Mark Thoma pointed to Brad Delong's post on the Bear Stearns "bailout" which currently summarizes my view (emphasis mine):
We now have two precedents. If the Federal Reserve judges that a major financial institution:
1) is too big to fail in that its failure will generate systemic risk
2) has followed portfolio strategies that have produced inappropriate and excessive leverage
3) requires immediate action
then the Federal Reserve will intervene to structure and support a deal that leaves principals and investors in the offending systemic risk-creating institution with effectively zero entity. Counterparties will be rescued. Principals and investors will not--even if normal more lengthy legal and bargaining processes would give principals and investors a share of the equity value on the table.
This is not the arms-length equal-treatment impersonal-rule-of-law ideal to which a government should aspire. This does, however, seem to get the incentives about right. ...
These two precedents suggest that the Federal Reserve is evolving a case-law-of-twenty-first-financial-crisis that is somewhat different: in a crisis the lender-of-last-resort will always show up, but investors and principals in individual institutions that need to be specially rescued will discover that the lender of last resort is not their friend.
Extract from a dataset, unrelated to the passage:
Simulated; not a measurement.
{"formula": "Pb2AuI7", "space_group": "P-1", "property": "Seebeck coefficient against doping and temperature", "of": {"carriers": "electrons"}, "method": {"name": "Boltzmann equation at a constant relaxation time, on r²SCAN's bands with spin–orbit coupling and without rVV10", "program": "The DFT code and BoltzTraP2 26.3.1", "known_error": "In our tests on 18 doped crystals with gaps under 1 eV in r²SCAN, it missed 76 measured coefficients by 24 μV/K in the median, and nine in ten by under 100."}, "notes": ["BoltzTraP2 interpolated the bands from 593 k-points that symmetry leaves distinct, and misses further points near the edges by about 1 meV.", "Each mass is that of one parabolic band with as many electrons and the same conductivity or Seebeck coefficient. Those are of the electrons alone, and count the undoped crystal's own among them.", "While one sign of carrier conducts, the coefficient depends on how the relaxation time changes with energy, and not on its length. The second set of values has scattering in proportion to the density of states, which in doped crystals missed measurements by more, nearly always falling short, and sometimes had the wrong sign.", "The highest power factor is sought among the dopings of 10¹⁷ to 10²¹ per cm³ that give the coefficient the carriers' own sign, and leave the Fermi level within 0.5 eV of the gap.", "Doping only moves the Fermi level in the static crystal's bands, which is crude at 10²¹ per cm³. Phonon drag and polarons are left out, and whether the crystal can be so doped or so heated isn't calculated.", "The remaining notes are on the crystal's structure and ground state.", "With spin–orbit coupling a gap in r²SCAN+rVV10 is usually too narrow, so it needn't be nearer the real one than the gap without."], "caution": "Some of these results are doubtful; see the notes after them.", "values": {"net_doping_per_cm3": [1e+18, 1e+19, 1e+20, 1e+21], "seebeck_coefficient_microvolt_per_K": {"300 K": [-636, -438, -244, -65], "600 K": [-688, -495, -297, -94], "900 K": [-370, -480, -315, -106]}, "seebeck_coefficient_with_scattering_by_density_of_states_microvolt_per_K": {"300 K": [-578, -382, -199, -66], "600 K": [-668, -475, -279, -93], "900 K": [-436, -481, -306, -104]}, "seebeck_coefficient_by_axis_microvolt_per_K": {"best conducting": {"300 K": [-638, -440, -246, -67], "600 K": [-693, -497, -299, -95], "900 K": [-506, -498, -316, -107]}, "second": {"300 K": [-613, -415, -220, -26], "600 K": [-628, -467, -269, -71], "900 K": [291, -264, -294, -98]}, "third": {"300 K": [-600, -401, -204, -21], "600 K": [-566, -453, -255, -53], "900 K": [512, -21, -273, -76]}}, "conductivity_over_relaxation_time_1e18_per_ohm_m_s": {"300 K": [0.037, 0.36, 3.6, 30], "600 K": [0.031, 0.3, 3.0, 25], "900 K": [0.1, 0.28, 2.5, 21]}, "conductivity_over_relaxation_time_by_axis_1e18_per_ohm_m_s": {"best conducting": {"300 K": [0.1, 1.0, 10, 85], "600 K": [0.087, 0.86, 8.5, 72], "900 K": [0.26, 0.78, 7.1, 59]}, "second": {"300 K": [0.0052, 0.051, 0.49, 2.8], "600 K": [0.0035, 0.034, 0.33, 2.2], "900 K": [0.027, 0.033, 0.25, 1.8]}, "third": {"300 K": [0.0023, 0.023, 0.21, 1.0], "600 K": [0.0014, 0.014, 0.13, 0.77], "900 K": [0.021, 0.016, 0.091, 0.6]}}, "undoped_seebeck_coefficient_microvolt_per_K": {"600 K": -437, "900 K": -308}, "undoped_seebeck_coefficient_with_scattering_by_density_of_states_microvolt_per_K": {"600 K": -493, "900 K": -395}, "undoped_seebeck_coefficient_by_axis_microvolt_per_K": {"best conducting": {"600 K": -675, "900 K": -482}, "second": {"600 K": 466, "900 K": 368}, "third": {"600 K": 705, "900 K": 548}}, "undoped_conductivity_over_relaxation_time_1e18_per_ohm_m_s": {"600 K": 0.0036, "900 K": 0.094}, "undoped_conductivity_over_relaxation_time_by_axis_1e18_per_ohm_m_s": {"best conducting": {"600 K": 0.0087, "900 K": 0.23}, "second": {"600 K": 0.0012, "900 K": 0.029}, "third": {"600 K": 0.00089, "900 K": 0.024}}, "undoped_carriers_of_each_sign_per_cm3": {"600 K": 8.8e+16, "900 K": 2.8e+18}, "fermi_level_above_the_conduction_band_bottom_eV": {"300 K": [-0.12, -0.06, 0.0, 0.11], "600 K": [-0.31, -0.19, -0.06, 0.1], "900 K": [-0.41, -0.32, -0.14, 0.08]}, "conductivity_mass_in_electron_masses": {"300 K": [0.77, 0.77, 0.79, 0.95], "600 K": [0.93, 0.93, 0.95, 1.1], "900 K": [1.1, 1.1, 1.1, 1.4]}, "seebeck_mass_in_electron_masses": {"300 K": [3.0, 3.0, 3.0, 2.2], "600 K": [2.4, 2.4, 2.3, 1.7], "900 K": [1.8, 1.8, 1.8, 1.3]}, "highest_power_factor_over_relaxation_time_1e10_W_per_m_K2_s": {"300 K": 25, "600 K": 35, "900 K": 35}, "doping_at_that_power_factor_per_cm3": {"300 K": 3e+20, "600 K": 4e+20, "900 K": 4e+20}, "seebeck_coefficient_at_that_power_factor_microvolt_per_K": {"300 K": -164, "600 K": -187, "900 K": -196}, "gap_of_these_bands_eV": 0.88}, "structure": {"cell": {"a": 4.53, "b": 7.454, "c": 12.251, "alpha": 76.01, "beta": 84.22, "gamma": 73.19}, "sites": [["Pb", "2i", 0.3413, 0.2267, 0.6415], ["Au", "1a", 0, 0, 0], ["I", "1b", 0, 0, 0.5], ["I", "2i", 0.0197, 0.8997, 0.8045], ["I", "2i", 0.2367, 0.2904, 0.9049], ["I", "2i", 0.3007, 0.4634, 0.3629]], "relaxed_in": "r²SCAN+rVV10", "starting_structure": "a calculated one from the Open Quantum Materials Database"}, "ground_state": {"method": "r²SCAN+rVV10", "program": "dft", "energy_above_hull_meV_per_atom": 0, "magnetic_order": "none"}, "notes_on_the_results": {"notes": ["The undoped crystal's own electrons and holes change the coefficient by 10 μV/K or more up to 10¹⁹ per cm³ at 900 K, and the second set's often at heavier doping and lower temperature too. Those values hang on the gap, and on giving electrons and holes the same relaxation time. r²SCAN usually makes a gap too narrow. HSE06 gives these bands a gap of 1.29 eV.", "The bands have a gap of 0.88 eV, against a gap of 0.99 eV without spin–orbit coupling.", "Within 0.3 eV of their bottom, the conduction bands have minima at the zone-boundary point k = (0.5, 0.5, 0) (one valley). Here k is in the reciprocal axes of the conventional cell. Valleys with a barrier of under 15 meV between them count as one.", "The undoped values hang on the gap, and the coefficient above all on the assumption that electrons and holes have the same relaxation time. At 600 K they hold only for a perfect crystal, since a real one's defects can outnumber so few carriers. At 300 K the gap is too wide for the sums to give them.", "The values without an axis are for grains of all orientations side by side. In so low a symmetry the axes are the conductivity's principal ones, which are found anew at each doping and temperature. It can conduct under 5% as well along the second and along the third as it does at best, so the coefficient there is of little use, and a few carriers of the other sign can set it.", "The remaining notes are on the crystal's structure and ground state.", "In our tests on compounds of Rh, Ir, Pd, Pt or Au with oxygen or a halogen, so narrow a gap in r²SCAN+rVV10 was typically 45 to 65% narrower than HSE06's, which may itself be too wide."]}, "run_times": {"this_property": ["r²SCAN single point (10 atoms, 30 k-points): 17 s on 4 vCPUs (AMD EPYC).", "r²SCAN single point (10 atoms, 120 k-points): 14 s on 16 vCPUs (AMD EPYC).", "r²SCAN single point with band energies, 2 runs (10 atoms, 30 k-points): 16 s (bands at 98 k-points) and 21 s (bands at 131 k-points) on 16 vCPUs (AMD EPYC).", "r²SCAN+SOC single point with band energies, 5 runs (10 atoms, 30 k-points): from 38 s (bands at 132 k-points) to 67 s (bands at 154 k-points) on 16 vCPUs, summing to 4.4 min.", "BoltzTraP2, band interpolation and Boltzmann transport (10 atoms, 10 bands, 593 irreducible k-points): 11 s on 4 vCPUs (AMD EPYC).", "BoltzTraP2, band interpolation and search for valleys (10 atoms, 10 bands, 593 irreducible k-points): 7 s on 4 vCPUs (AMD EPYC).", "Together these used 86 vCPU-minutes."]}}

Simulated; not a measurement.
{"formula": "DyPt2In", "space_group": "P6_3/mmc", "property": "electric field gradients and quadrupole couplings", "method": {"name": "r²SCAN", "program": "our DFT code", "known_error": "In our tests on 74 crystals, 83 quadrupole couplings of various elements lay typically 10% from the measured ones, and within 25% four times in five, though small ones can be far off."}, "notes": ["The gradients are for atoms at rest. Vzz is the tensor's principal value of largest size. A coupling is the size of eQVzz/h, for the isotope's tabulated quadrupole moment Q (Stone, IAEA, INDC(NDS)-0833, 2021). The gradients are calculated with harder PAW data than usual, which can change the gradients at elements other than Pt by about a tenth.", "Spin–orbit coupling is left out, which can move the gradients at and beside Pt and In. In our tests it moved some heavy elements' by next to nothing, and Bi's in Bi₂Se₃ by over half.", "The gradient at Pt is what is left of large parts that cancel. In our repeats of gradients over 0.3 × 10²¹ V/m² that passed our other checks, our DFT code's and VASP's sizes differed by over a quarter at 3 of 36 sites of Pd and 12 of 55 of Pt.", "In our tests on five metals of lanthanides with 4f in the core, each relaxed in both codes, our DFT code's and VASP's gradients at atoms other than the lanthanide and Pt differed by up to a quarter, and small ones and their asymmetries by more.", "Any hyperfine field from the 4f moments of Dy is left out.", "The remaining notes are on the crystal's structure and ground state.", "Dy is calculated as trivalent, with its 4f electrons held in the core, so their moment and levels are left out. Its PAW file is pslibrary's, regenerated with an added f projector that was set by agreement with VASP.", "The ground state's values with spin–orbit coupling are our DFT code's without it, plus the changes that VASP finds in r²SCAN, since our DFT code can't add it with our PAW files that hold 4f electrons in the core."], "caution": "Some of these results are doubtful; see the notes after them.", "values": {"sites": {"Dy": {"Vzz_1e21_V_per_m2": null}, "In": {"Vzz_1e21_V_per_m2": 16.0, "asymmetry": 0.0, "isotope": "115In", "quadrupole_coupling_size_MHz": 299, "highest_NQR_line_MHz": 49.9}}}, "structure": {"cell": {"a": 4.54, "c": 8.992}, "sites": [["Dy", "2c", "1/3", "2/3", 0.25], ["Pt", "4f", "1/3", "2/3", 0.5915], ["In", "2a", 0, 0, 0]], "relaxed_in": "r²SCAN", "starting_structure": "a calculated one from the Materials Project"}, "ground_state": {"method": "r²SCAN", "program": "our DFT code", "energy_above_hull_meV_per_atom": 0, "magnetic_order_without_4f_moments": "none"}, "notes_on_the_results": {"notes": ["In 10²¹ V/m², Vzz comes out as −7.98 (asymmetry 0.00) at Dy. That isn't given as a value, since the 4f electrons are frozen as a round shell, which leaves out their own gradient.", "By Löwdin's projections, Pt's d orbitals hold 9.08 electrons, and dxy + dx²−y² − (dxz + dyz)/2 − dz² is −0.06, with z along the axis of Vzz. These counts move charge from anions to cations, so they compare only between sites with like neighbours, and to about 0.03 electron. A positive imbalance makes Vzz more positive, but uneven p orbitals, which aren't counted, often outweigh it.", "At In, a coarser mesh of k-points may change the gradient by up to a quarter, or by 0.04 × 10²¹ V/m² where it is small.", "The remaining notes are on the crystal's structure and ground state.", "Learned potentials relaxed some other structures of this formula and put them higher, and DFT didn't calculate them, so one may still be lower."]}, "run_times": {"this_property": ["Our DFT code, r²SCAN single point with electric field gradients (8 atoms, 2,916 k-points, 800 eV cutoff): 21 s on 16 vCPUs (AMD EPYC).", "Our DFT code, r²SCAN single point with electric field gradients (8 atoms, 1,372 k-points, 800 eV cutoff): 39 s on 4 vCPUs (AMD EPYC).", "Our DFT code, r²SCAN single point (8 atoms, 726 k-points): 19 s on 4 vCPUs (AMD EPYC).", "Together these used 9.5 vCPU-minutes."]}}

Contrast DeLong's view with Victor Reinhart:
The Federal Reserve's rescue of Bear Stearns Cos. will come to be seen as its "worst policy mistake in a generation," a former top Fed staffer said. ... The episode will be seen as comparable to "the great contraction" of the 1930s and "the great inflation" of the 1970s, Vincent Reinhart said Monday at a panel organized by the American Enterprise Institute, a conservative-leaning think tank where he is now a scholar. Until mid-2007, Mr. Reinhart was director of monetary affairs at the Fed and secretary of its policy-making panel ...
When I saw the following linked post - If half of the people who start a course pass it why can't I conclude that 100 people started the course if I know that 50 passed? - I thought it might have some application to TBTF but I was wrong. It just led me astray for awhile but it was interesting nevertheless. I've come round to the point of view that TBTF rescues are analogous to the 'peso problem'. In the peso problem a stock/currency trades at a premium because there is a small risk of a very large loss. In TBTF, regulators fear that there is a small risk of a large and systemic disruption in the market. This is where the analogy ends.
This would lead regulators perhaps to intervene "more often than they should". Regulators observe x number of failures. Of this, a small proportion, p would lead to a systemic crisis. Unfortunately, we do not know what the true value of p is.
1. Can we estimate p?
2. Is it useful to estimate p?
If regulators were risk-averse, even if we had an unbiased estimate of p, would regulators intervene more often than they should?